Morocco Henna Tattoo Traditionsby Hassan El Amrani on 10/04/16
Henna is a flowering shrub, native to the Mediterranean regions. For thousands of years, its leaves have been dried, ground, and formed into pastes and then used to dye skin, hair, and fingernails, as well as fabrics like wool, silk, or leather. It's fairly certain that henna was developed in northern Africa and later introduced to Asia and India. In Morocco, the use of henna is traced back to the Berber culture.
Henna is not simply an adornment or alternative to permanent tattoos. In Moroccan tradition, henna worn on the body provides good luck and joy, as well as protection from illness or from the evil eye. It was and is often used in many celebration rituals including marriage, circumcision, and the Eid-al-Adha, for example.
Henna designs range from simple floral or geometrical patterns on a single body part, to much more intricate and elaborate patterns that extend from the extremities down the limbs. Based on the region of Morocco, designs vary as well. In the north, it is common for henna to be elaborate patterns of intertwining leaves, for example. In the south, henna is often layered over the fingertips, and on the entire palm of the hand or soles of the feet.

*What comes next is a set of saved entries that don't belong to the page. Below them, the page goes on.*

Machine-learning estimates, not calculations

Crystal; Method; Remark; Work of separation [J/m²]
PtSb(10-10) [P6₃/mmc] on a RbLuO₂(0001) [R-3m] substrate; ML-r2SCAN+rVV10; this method failed a lab check: work of separation; 0.55
Li₃P(10-10) [P6₃/mmc] on a LiCoO₂(10-14) [R-3m] substrate; ML-r2SCAN+rVV10; -; 0.82
P4/mmm Sr2Nb5O9(001) on Pm-3m HfRu(100); ML-r2SCAN+rVV10; -; 2.48
Pd₃B(001) [Pnma] on a SiC(110) [F-43m] substrate; ML-r2SCAN+rVV10; this method failed a lab check: work of separation; 3.4
I4/mcm CoSn2(110) on Fm-3m Mg2Ge(110); ML-r2SCAN+rVV10; this method failed a lab check: work of separation; 1.45
Ge(110) [Fd-3m] on a SrSe(100) [Fm-3m] substrate; ML-r2SCAN+rVV10; -; 0.48
ZrGe(110) [Pnma] on a TbNiSb(110) [F-43m] substrate; ML-r2SCAN+rVV10; this method failed a lab check: work of separation; 2.02
ScPt(110) [Pm-3m] on a LaSn₃(110) [Pm-3m] substrate; ML-r2SCAN+rVV10; -; 2.05
P-3m1 PtTe2(0001) on Fddd RuAl2(001); ML-r2SCAN+rVV10; this method failed a lab check: work of separation; 1.2
Tm(0001) [P6₃/mmc] on a CuInS₂(101) [I-42d] substrate; ML-r2SCAN+rVV10; this method failed a lab check: work of separation; 2.94
Ti₃Al(10-10) [P6₃/mmc] on a MoO₂(100) [P4₂/mnm] substrate; ML-r2SCAN+rVV10; -; 4.21
Cu(100) [Fm-3m] on a Te₂SO₇(010) [Pmn2₁] substrate; ML-r2SCAN+rVV10; this method failed a lab check: work of separation; 0.38
SrHg(111) [Pm-3m] on a LaRu₂(111) [Fd-3m] substrate; ML-r2SCAN+rVV10; -; 2.02
CrN(100) [Fm-3m] on an YCuO₂(11-22) [P6₃/mmc] substrate; ML-r2SCAN+rVV10; -; 1.92
CuPd(110) on a CdF₂(110) (fluorite type) substrate; ML-r2SCAN+rVV10; this method failed a lab check: a work of adhesion's change between two substrates; 1.2
NbAs(103) [I4₁md] on a Li₂Te(111) [Fm-3m] substrate; ML-r2SCAN+rVV10; this method failed a lab check: work of separation; 0.57
Im-3m Nb(110) on Pm-3m TmTl(110); ML-r2SCAN+rVV10; -; 2.83
Ir(110) [Fm-3m] on a TaN(11-20) [P-62m] substrate; ML-r2SCAN+rVV10; -; 3.14
C2/m Nb2Se(100) on P-4m2 HgCdTe2(100) [zincblende (110)]; ML-r2SCAN+rVV10; this method failed a lab check: work of separation; 1.09
Pd₁₃Te₃(100) [Fd-3m] on a MoSi₂(001) [I4/mmm] substrate; ML-r2SCAN+rVV10; -; 3.84
NbN(100) [Fm-3m] on a ThNi₂(10-10) [P6/mmm] substrate; ML-r2SCAN+rVV10; -; 2.9
Fd-3m LaMg2(100) on Fd-3m TiW(100) [bcc (100)]; ML-r2SCAN+rVV10; -; 2.49
I4/m Ti4O5(001) on P63/mmc Mg(0001); ML-r2SCAN+rVV10; -; 1.04
Al(111) [Fm-3m] on an YbPd(110) [Pm-3m] substrate; ML-r2SCAN+rVV10; -; 2.28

Many tourists enjoy experiencing a henna tattoo as part of their culture immersion. Your guide can assist in identifying a local person who specializes in this art. Tourists are encouraged to avoid "black henna" (which is not necessarily derived from the henna plant) because the dye may cause skin irritation and can contain harmful additives. Always opt for traditional henna, in which the paste is made simply from the ground leaves mixed with water, tea, or lemon juice (and sometimes sugar). Henna tattoos can last from days to a couple of weeks, depending on the skin type, duration of time the paste is left on the skin, and potency of the henna leaves (which can vary by the season).